The Worst Films of 2016

Published on December 29th, 2016

absolutely-fabulous

The Horrors of 2016

By Michael Dalton

Without a doubt, the trainwrecks of 2016 were a-plenty, but this collection had me doubting the industry’s future….

  1. Absolutely Fabulous The Movie: The premiere screening in Brisbane of this horrid mistake got off to a sorry start when we were forced to share the cinema with two terrible drag queens who proceeded to stumble around the cinema imitating the heroines of the once hysterical BBC series. The movie followed suit as we watched Jennifer Saunders and Joanna Lumley try to resurrect two of the funniest characters on television and very nearly shatter all that was once great about the series. An embarrassment for all concerned.
  2. Café Society: Like Jennifer Saunders, Woody Allen latest effort nearly ruined all that had gone before in his enviable career. With top-notch production values (it may be the most handsome film of 2016), the miscast Jesse Eisenberg and Kristen Stewart flailed madly trying to make the dismal material sing but it was one flat note after another. Even Steve Carell, fine here as always, couldn’t save it.
  3. The Conjuring 2: With liberal dollops of The Exorcistand The Amityville Horror clumsily mashed together, the usually engaging Vera Farmiga and Patrick Wilson lost at sea, and a criminal running time of 134 minutes, this terrible sequel directed by the usually capable James Wan appeared in ghostly form for one reason only: The first one, a genuinely eerie creepshow, was a hit. Like the increasingly weak Insidious franchise, expect more…or less.
  4. Inferno: What on earth? Or heaven? Tom Hanks returned to the moldy role of Robert Langdon, he was again directed by Ron Howard whose bag of tricks is obviously empty, and Felicity Jones tagged along for a mind-numbing chase-me-catch-me pile of historically based nonsense that should never have left the editing room, much less made it in.
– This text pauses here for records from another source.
Simulation summary

the aqueous cleavage of the Si-Si bond of SiH2(OH)-SiF3 (a cluster model of silicon) by HF2⁻, 3 further explicit waters, etchant at 1 mol/L, associative path; r2SCAN-D4/SMD//B3LYP-D4 (remark: this method missed its lab check; in ωB97M-V/SMD it lies below a neighboring minimum, so is no barrier from that side); Gibbs energy of the fourth transition state relative to the separated reactants (H transfer, 25 °C) -16.1 kJ/mol
scission by HF(aq) with HCl(aq) of the Si–N bond in the Si(NHSiH₃)₂F-NHSiH₃ cluster model of SiN_x, 3 further explicit waters, etchant at 1 mol/L, its parts already together, associative path; r2SCAN-D4/SMD//B3LYP-D4 (remark: this method missed its lab check; in ωB97M-V/SMD it lies below a neighboring minimum, so is no barrier from that side); Gibbs energy of the fourth transition state relative to the separated reactants (H transfer, 25 °C) -35.4 kJ/mol
Si–N hydrolysis at Si(NH₂)₂-NH in cyclic Si(NH₂)₂NH(SiH₂NH)₂ (silicon nitride cluster model, aq, H₃PO₄-assisted), 3 further explicit waters, etchant at 1 mol/L, associative path; LC-ωPBE-D3(BJ)/SMD//B3LYP-D4 (remark: this method missed its lab check); Gibbs energy of the fourth transition state relative to the separated reactants (H transfer, 25 °C) -28.3 kJ/mol; Gibbs energy of the fourth intermediate relative to the separated reactants (adduct, 25 °C) -41.8 kJ/mol; Gibbs energy of the fifth transition state relative to the separated reactants (Si-N breaks, 25 °C) -24.4 kJ/mol; Gibbs energy of the product complex relative to the separated reactants (25 °C) -90.5 kJ/mol
H₂F₃⁻-mediated Si–O bond scission in the SiO₂ model cluster SiF₃-OSi(OH)₃ in water, 3 further explicit waters, etchant at 1 mol/L, associative path; PBE0-D3(BJ)/SMD//B3LYP-D4 (remark: this method missed its lab check); Gibbs energy of the fourth transition state relative to the separated reactants (Si-O breaks and H transfer, 25 °C) -16.3 kJ/mol; Gibbs energy of the product complex relative to the separated reactants (25 °C) -51.3 kJ/mol
aqueous hydrolysis of the Si-N bond of SiF₃-NHSiH₃ (Si3N4 cluster model) assisted by ethylenediamine (EDA), 3 further explicit waters, etchant at 1 mol/L, associative path; r2SCAN-D4/SMD//B3LYP-D4 (remark: this method missed its lab check; in ωB97M-V/SMD it lies below a neighboring minimum, so is no barrier from that side); Gibbs energy of the fourth transition state relative to the separated reactants (H transfer, 25 °C) -30.1 kJ/mol; Gibbs energy of the fifth transition state relative to the separated reactants (Si-N breaks, 25 °C) -25.3 kJ/mol
reaction Si(SiH₃)F₂-SiH₃ + HF₂⁻ (Si-Si cleavage, aqueous, Si cluster model), 3 further explicit waters, etchant at 1 mol/L, associative path; ωB97M-V/C-PCM//B3LYP-D4 (remark: this method missed its lab check; in ωB97M-V/SMD it lies below a neighboring minimum, so is no barrier from that side); Gibbs energy of the fourth transition state relative to the separated reactants (2 H transfers, 25 °C) 27.6 kJ/mol
HF₂⁻-mediated Si–O bond scission in the SiO₂ model cluster SiF₃-OSi(OH)₃ in water, 3 further explicit waters, etchant at 1 mol/L, associative path; ωB97M-V/SMD//B3LYP-D4 (remark: this method missed its lab check); Gibbs energy of the fourth transition state relative to the separated reactants (Si-O breaks, 25 °C) -29.1 kJ/mol; Gibbs energy of the product complex relative to the separated reactants (25 °C) -57.2 kJ/mol
aqueous Si-N bond scission in Si(NH₂)₃-NHSiF₃ (a cluster representing silicon nitride) by HF in the presence of H₃O⁺, 3 further explicit waters, etchant at 1 mol/L, its parts already together, associative path; PBE0-D3(BJ)/SMD//B3LYP-D4 (remark: this method missed its lab check); Gibbs energy of the fourth transition state relative to the separated reactants (Si-F forms, 25 °C) -53.6 kJ/mol; Gibbs energy of the fourth intermediate relative to the separated reactants (adduct, 25 °C) -156.9 kJ/mol; Gibbs energy of the fifth transition state relative to the separated reactants (2 H transfers, 25 °C) -77.3 kJ/mol; Gibbs energy of the fifth intermediate relative to the separated reactants (adduct, 25 °C) -87.9 kJ/mol; Gibbs energy of the sixth transition state relative to the separated reactants (Si-N breaks, 25 °C) -81.9 kJ/mol; Gibbs energy of the product complex relative to the separated reactants (25 °C) -174.3 kJ/mol
oxidative attack of HO₂⁻ on the Si–Si bond of the Si(SiH₃)₂F–SiH₃ cluster model of Si in water, 3 further explicit waters, etchant at 1 mol/L, multistep oxidation; LC-ωPBE-D3(BJ)/SMD//B3LYP-D4 (remark: this method missed its lab check); Gibbs energy of the fourth transition state relative to the separated reactants (Si-O forms, Si-Si breaks, O-O breaks and H transfer, 25 °C) 18.6 kJ/mol; Gibbs energy of the product complex relative to the separated reactants (25 °C) -528.7 kJ/mol
H₃PO₄-mediated Si–N bond hydrolysis in Si(NH₂)₃–NHSi(CH₃)₃ (SiCN cluster model) in water, 3 further explicit waters, etchant at 1 mol/L, associative path; ωB97M-V/C-PCM//B3LYP-D4 (remark: this method missed its lab check); Gibbs energy of the fourth transition state relative to the separated reactants (Si-O forms, 25 °C) -5.8 kJ/mol; Gibbs energy of the fourth intermediate relative to the separated reactants (adduct, 25 °C) -39.5 kJ/mol; Gibbs energy of the fifth intermediate relative to the separated reactants (adduct, 25 °C) -67.6 kJ/mol; Gibbs energy of the sixth transition state relative to the separated reactants (H transfer, 25 °C) -47.9 kJ/mol; Gibbs energy of the sixth intermediate relative to the separated reactants (adduct, 25 °C) -66.8 kJ/mol; Gibbs energy of the seventh transition state relative to the separated reactants (Si-N breaks, 25 °C) -10.4 kJ/mol
neutral aqueous hydrolysis of Si(OSiH₃)₂F–OSiH₃ (a cluster mimicking SiO₂) at the Si–O bond, 3 further explicit waters, in pure water, associative path; r2SCAN-D4/SMD//B3LYP-D4 (remark: this method missed its lab check); Gibbs energy of the fourth transition state relative to the separated reactants (Si-O breaks, 25 °C) 52.1 kJ/mol; Gibbs energy of the product complex relative to the separated reactants (25 °C) 23.5 kJ/mol
aqueous cleavage of the Hf-O bond of Hf(OH)3-OTi(OH)3 (a cluster model of doped or mixed HfO2) by HF2⁻, 3 further explicit waters, etchant at 1 mol/L, a path on which the metal first binds the new group; ωB97M-V/SMD//B3LYP-D4 (remark: this method missed its lab check; includes the metal's uptake of water; the metal may hold too few waters; forms with a further bridge, which can be much lower, were left out); Gibbs energy of the fourth transition state relative to the separated reactants (Hf-O breaks, 25 °C) -54.9 kJ/mol; Gibbs energy of the product complex relative to the separated reactants (25 °C) -91.9 kJ/mol
scission by HF(aq) with H₃PO₄(aq) of the Si–N bond in the Si(NH₂)₃-N(SiH₃)₂ cluster model of SiN_x, 3 further explicit waters, etchant at 1 mol/L, its parts already together, associative path; LC-ωPBE-D3(BJ)/SMD//B3LYP-D4 (remark: this method missed its lab check); Gibbs energy of the fourth transition state relative to the separated reactants (H transfer, 25 °C) -91.8 kJ/mol; Gibbs energy of the fourth intermediate relative to the separated reactants (adduct, 25 °C) -95.3 kJ/mol; Gibbs energy of the fifth transition state relative to the separated reactants (Si-N breaks, 25 °C) -71.7 kJ/mol; Gibbs energy of the product complex relative to the separated reactants (25 °C) -127.8 kJ/mol
aqueous HO₂⁻ etch step that breaks the Ta-O bond of the Ta₂O₅ model cluster TaO(OH)₂-OTaO(OH)₂ but not the etchant's O-O bond, 3 further explicit waters, etchant at 1 mol/L, a path on which the metal first binds the new group; PBE0-D3(BJ)/SMD//B3LYP-D4 (remark: this method missed its lab check; no saddle was found, so a constrained structure stands in for it; in ωB97M-V/SMD it lies below a neighboring minimum, so is no barrier from that side; includes the metal's uptake of water; the metal may hold too few waters; forms with a further bridge, which can be much lower, were left out); Gibbs energy of the fourth transition state relative to the separated reactants (Ta-O breaks, 25 °C) -80.0 kJ/mol
Si–O bond-breaking reaction of HF with the aluminum silicate cluster Si(OH)₃-OAl(OH)₂(H₂O) in water, 3 further explicit waters, etchant at 1 mol/L, associative path; ωB97M-V/SMD//B3LYP-D4 (remark: this method missed its lab check; includes the metal's uptake of water; the metal may hold too few waters; forms with a further bridge, which can be much lower, were left out); Gibbs energy of the fourth transition state relative to the separated reactants (2 H transfers, 25 °C) 23.4 kJ/mol; Gibbs energy of the fourth intermediate relative to the separated reactants (adduct, 25 °C) 5.7 kJ/mol; Gibbs energy of the fifth transition state relative to the separated reactants (Si-O breaks, 25 °C) 12.8 kJ/mol; Gibbs energy of the product complex relative to the separated reactants (25 °C) -6.6 kJ/mol
the aqueous cleavage of the Si-O bond of SiF3-OSi(OSiH3)3 (a cluster model of SiO2) by F⁻, 3 further explicit waters, etchant at 1 mol/L, associative path; LC-ωPBE-D3(BJ)/SMD//B3LYP-D4 (remark: this method missed its lab check); Gibbs energy of the fourth transition state relative to the separated reactants (Si-O breaks, 25 °C) 1.8 kJ/mol; Gibbs energy of the product complex relative to the separated reactants (25 °C) -25.3 kJ/mol
reaction of H₃PO₄ with Ge(OH)F₂–OGe(OH)₃ (model compound for GeO₂) that cleaves the Ge–O linkage in aqueous solution, 3 further explicit waters, etchant at 1 mol/L, associative path; ωB97M-V/C-PCM//B3LYP-D4 (remark: this method missed its lab check; in ωB97M-V/SMD it lies below a neighboring minimum, so is no barrier from that side); Gibbs energy of the fourth transition state relative to the separated reactants (2 H transfers, 25 °C) -7.9 kJ/mol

This is the kind of movie where you make up your own dialogue.
  5. Hail, Caesar!: I was stunned to see this painfully unfunny misfire turn up on anyone’s best-of list. Missing in action was the, usually, most exciting reason to see anything by the Coen brothers: A Story. Look high, look low, and while you’re at it, try and find a point to this drivel that utilises some of the most exciting names in the business. Cynicism is obviously the name of the game, as with any movie set in Hollywood, but give us a hook, a joke, something…
  6. Deadpool: Brilliantly marketed with Ryan Reynolds plastered across the side of buses everywhere looking sexy as all get out in his form-fitting tights, the promise was a superhero movie that would flip the bird at the rest. By the end where that old chestnut, a race against time, reached its climax, we realised we’d been had. Here comes another one just like the other ones. So coy, so hyped, so unoriginal.
  7. Underworld: Blood Wars: Maybe not the worst but only because it’s so hysterically funny. Watch the supposedly aggressive warriors making clumsy entrances that Will remind you of Grandma needing the toilet really bad, listen to all the gobbledegook about “The Chosen One”, and all that rigmarole that we expect from these silly vampire/where-the-wolf vehicles that are acted with such reverence, so full of intrigue and betrayal, and so dastardly, all we can do is sit back and watch it collapse. And watch for the stunning Kate Beckinsale left for dead, only to return with a stunning makeover complete with a fetching fur wrap. What is the fabulous Charles Dance doing mixed up in this mess?
  8. The Shallows: Goodness me Blake Lively is a hot little tootsie. Beautiful in a fleeting appearance in Café Society(Eisenberg marries her but inexplicably still lusts for sulky Stewart), she is stunning here in her one- woman show as Nancy, a leaner-than-lean bikini-clad lone surfer who becomes the prey of the dumbest shark in movie history. Director Jaume Collet-Serra tries valiantly to maintain the tension but it finally fails due to the lamest resolution of the year when Nancy tricks the man-eater into a kamikaze death dive to beat them all.
  9. Batman vs. Superman: Dawn of Justice: With high-tech visuals, a bulked up Ben Affleck, and the always delicious Amy Adams, Zack Snyder’s bloated adventure unfortunately stars that Eisenberg boy (again) who is obviously suffering karmic retribution for appearing in those ridiculous Now You See Me thingamjigs about naughty magicians. His Lex Luthor, all nervous tics and silly speech stutters, is something to avoid. This deadly, dull, brainless, immature eyesore made $293 million dollars. After suffering through the director’s cut, I wanted my own cut.